● TEXT SHOWN:

Start of Block

PSYC 6802 - Introduction to Psychology Statistics
The lavaan package (Rosseel et al., 2024) is the most popular package to run SEM models in R. We will use it to run mediation analysis, which the SEM framework accommodates nicely.
The semTools package (Jorgensen et al., 2025) offers some helper functions that build upon lavaan. We will use it to compute monte carlo confidence intervals for indirect effects.
The interactions package (Long, 2024) provides helpful functions to explore interaction effects.
Today we will use the attend dataset from the wooldridge package (Shea & Brown, 2024). See here for more information about the data.
To start off, there is absolutely no difference between moderation and interactions, which we have looked at in Lab 8. This is a case where people use different words to refer to the same thing.

End of Block

● EXERCISE AIM:
Using the course text on mediation and moderation in R, answer the following:
1. For what purpose will the semTools package be used?
2. Which dataset is used, and from which package does it come?
3. In which lab were interactions looked at?

● EXTRACTED ENTRIES:
Start of Block

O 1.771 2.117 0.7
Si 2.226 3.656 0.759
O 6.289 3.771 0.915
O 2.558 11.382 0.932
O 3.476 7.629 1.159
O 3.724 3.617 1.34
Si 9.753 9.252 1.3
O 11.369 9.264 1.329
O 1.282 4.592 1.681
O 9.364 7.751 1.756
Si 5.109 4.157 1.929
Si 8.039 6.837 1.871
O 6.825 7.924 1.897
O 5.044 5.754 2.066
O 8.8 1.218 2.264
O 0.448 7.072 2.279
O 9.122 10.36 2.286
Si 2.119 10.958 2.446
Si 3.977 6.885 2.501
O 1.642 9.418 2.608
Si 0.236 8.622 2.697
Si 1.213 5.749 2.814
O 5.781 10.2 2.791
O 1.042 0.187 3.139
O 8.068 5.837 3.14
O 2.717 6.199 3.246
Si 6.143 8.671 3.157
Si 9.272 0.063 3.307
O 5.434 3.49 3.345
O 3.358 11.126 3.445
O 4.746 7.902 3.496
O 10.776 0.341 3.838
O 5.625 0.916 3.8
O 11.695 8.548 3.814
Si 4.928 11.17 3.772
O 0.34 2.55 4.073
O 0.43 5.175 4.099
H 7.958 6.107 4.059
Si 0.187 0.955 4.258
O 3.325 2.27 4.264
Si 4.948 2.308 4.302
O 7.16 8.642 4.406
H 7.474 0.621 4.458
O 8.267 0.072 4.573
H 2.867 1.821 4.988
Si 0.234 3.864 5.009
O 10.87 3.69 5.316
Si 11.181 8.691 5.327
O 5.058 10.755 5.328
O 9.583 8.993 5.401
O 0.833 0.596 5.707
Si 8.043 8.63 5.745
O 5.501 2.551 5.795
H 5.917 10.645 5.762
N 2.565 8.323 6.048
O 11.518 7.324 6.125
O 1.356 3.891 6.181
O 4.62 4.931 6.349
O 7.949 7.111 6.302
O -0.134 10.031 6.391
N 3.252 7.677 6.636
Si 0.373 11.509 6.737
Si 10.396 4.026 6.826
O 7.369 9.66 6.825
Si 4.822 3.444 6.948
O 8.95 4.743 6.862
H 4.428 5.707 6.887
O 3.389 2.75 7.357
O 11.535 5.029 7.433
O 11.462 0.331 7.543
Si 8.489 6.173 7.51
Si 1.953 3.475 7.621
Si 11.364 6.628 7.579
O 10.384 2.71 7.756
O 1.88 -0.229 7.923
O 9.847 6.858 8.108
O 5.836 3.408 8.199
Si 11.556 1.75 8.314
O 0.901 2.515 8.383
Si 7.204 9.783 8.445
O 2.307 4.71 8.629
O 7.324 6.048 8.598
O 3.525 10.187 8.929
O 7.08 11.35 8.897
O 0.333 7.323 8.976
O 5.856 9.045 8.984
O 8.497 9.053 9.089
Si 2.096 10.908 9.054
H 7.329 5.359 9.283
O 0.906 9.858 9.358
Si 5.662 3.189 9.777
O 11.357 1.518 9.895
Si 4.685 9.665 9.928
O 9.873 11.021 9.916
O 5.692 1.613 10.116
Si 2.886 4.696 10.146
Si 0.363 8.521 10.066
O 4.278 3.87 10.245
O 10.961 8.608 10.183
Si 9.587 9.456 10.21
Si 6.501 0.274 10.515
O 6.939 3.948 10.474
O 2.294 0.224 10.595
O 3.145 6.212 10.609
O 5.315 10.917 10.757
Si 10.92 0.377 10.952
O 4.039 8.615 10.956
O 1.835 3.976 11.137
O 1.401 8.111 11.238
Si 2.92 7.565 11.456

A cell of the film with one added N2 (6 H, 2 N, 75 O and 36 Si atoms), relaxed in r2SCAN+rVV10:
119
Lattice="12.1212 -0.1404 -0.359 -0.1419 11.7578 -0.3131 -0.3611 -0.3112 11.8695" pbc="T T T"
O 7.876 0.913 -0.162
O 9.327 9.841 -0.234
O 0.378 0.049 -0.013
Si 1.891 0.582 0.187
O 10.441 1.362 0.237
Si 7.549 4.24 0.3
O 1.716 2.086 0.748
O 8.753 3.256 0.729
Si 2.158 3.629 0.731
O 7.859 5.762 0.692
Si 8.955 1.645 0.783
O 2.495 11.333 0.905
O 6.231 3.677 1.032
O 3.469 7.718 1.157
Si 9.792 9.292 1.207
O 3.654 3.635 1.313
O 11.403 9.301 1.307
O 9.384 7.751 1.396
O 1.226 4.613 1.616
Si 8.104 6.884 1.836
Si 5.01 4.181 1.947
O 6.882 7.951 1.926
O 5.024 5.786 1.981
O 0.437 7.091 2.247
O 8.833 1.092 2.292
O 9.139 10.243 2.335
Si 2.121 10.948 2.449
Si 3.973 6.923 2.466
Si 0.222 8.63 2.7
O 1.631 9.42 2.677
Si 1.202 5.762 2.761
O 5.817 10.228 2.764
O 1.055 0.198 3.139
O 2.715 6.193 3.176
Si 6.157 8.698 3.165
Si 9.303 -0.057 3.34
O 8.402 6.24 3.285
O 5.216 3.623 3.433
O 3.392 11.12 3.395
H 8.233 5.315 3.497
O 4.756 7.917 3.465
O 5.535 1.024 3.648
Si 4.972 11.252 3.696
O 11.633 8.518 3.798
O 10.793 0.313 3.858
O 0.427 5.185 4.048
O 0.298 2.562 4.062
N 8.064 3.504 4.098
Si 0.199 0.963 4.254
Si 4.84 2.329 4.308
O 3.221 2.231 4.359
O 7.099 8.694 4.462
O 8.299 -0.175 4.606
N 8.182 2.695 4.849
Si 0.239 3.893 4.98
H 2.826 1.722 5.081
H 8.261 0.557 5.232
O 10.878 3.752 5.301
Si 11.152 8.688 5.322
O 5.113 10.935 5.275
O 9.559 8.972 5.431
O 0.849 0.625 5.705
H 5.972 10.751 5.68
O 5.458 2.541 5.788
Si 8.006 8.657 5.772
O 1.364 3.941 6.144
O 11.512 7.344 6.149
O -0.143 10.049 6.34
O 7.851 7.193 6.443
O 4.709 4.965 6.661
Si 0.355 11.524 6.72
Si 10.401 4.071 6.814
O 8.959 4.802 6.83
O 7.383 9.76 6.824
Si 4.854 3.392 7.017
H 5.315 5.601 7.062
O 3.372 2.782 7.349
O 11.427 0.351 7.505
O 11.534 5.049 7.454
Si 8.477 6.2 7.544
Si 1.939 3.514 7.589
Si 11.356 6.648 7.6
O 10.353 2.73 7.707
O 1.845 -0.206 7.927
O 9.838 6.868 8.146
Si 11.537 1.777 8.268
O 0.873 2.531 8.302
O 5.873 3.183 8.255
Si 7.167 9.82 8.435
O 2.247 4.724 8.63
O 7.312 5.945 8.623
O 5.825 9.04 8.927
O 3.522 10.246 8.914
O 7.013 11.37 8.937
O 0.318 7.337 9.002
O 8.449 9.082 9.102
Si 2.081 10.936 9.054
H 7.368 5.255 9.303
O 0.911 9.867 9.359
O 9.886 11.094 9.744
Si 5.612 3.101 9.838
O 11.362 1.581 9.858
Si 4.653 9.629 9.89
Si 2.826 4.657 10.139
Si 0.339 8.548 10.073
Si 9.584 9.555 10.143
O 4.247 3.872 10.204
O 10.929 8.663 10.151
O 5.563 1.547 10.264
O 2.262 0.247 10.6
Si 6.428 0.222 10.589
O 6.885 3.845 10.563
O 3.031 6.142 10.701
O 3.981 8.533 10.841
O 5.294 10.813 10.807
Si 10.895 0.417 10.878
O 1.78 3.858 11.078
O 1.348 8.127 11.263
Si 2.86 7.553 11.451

End of Block

● RESPONSE AREA:
1. To compute monte carlo confidence intervals for indirect effects.
2. The attend dataset, from the wooldridge package.
3. Lab 8.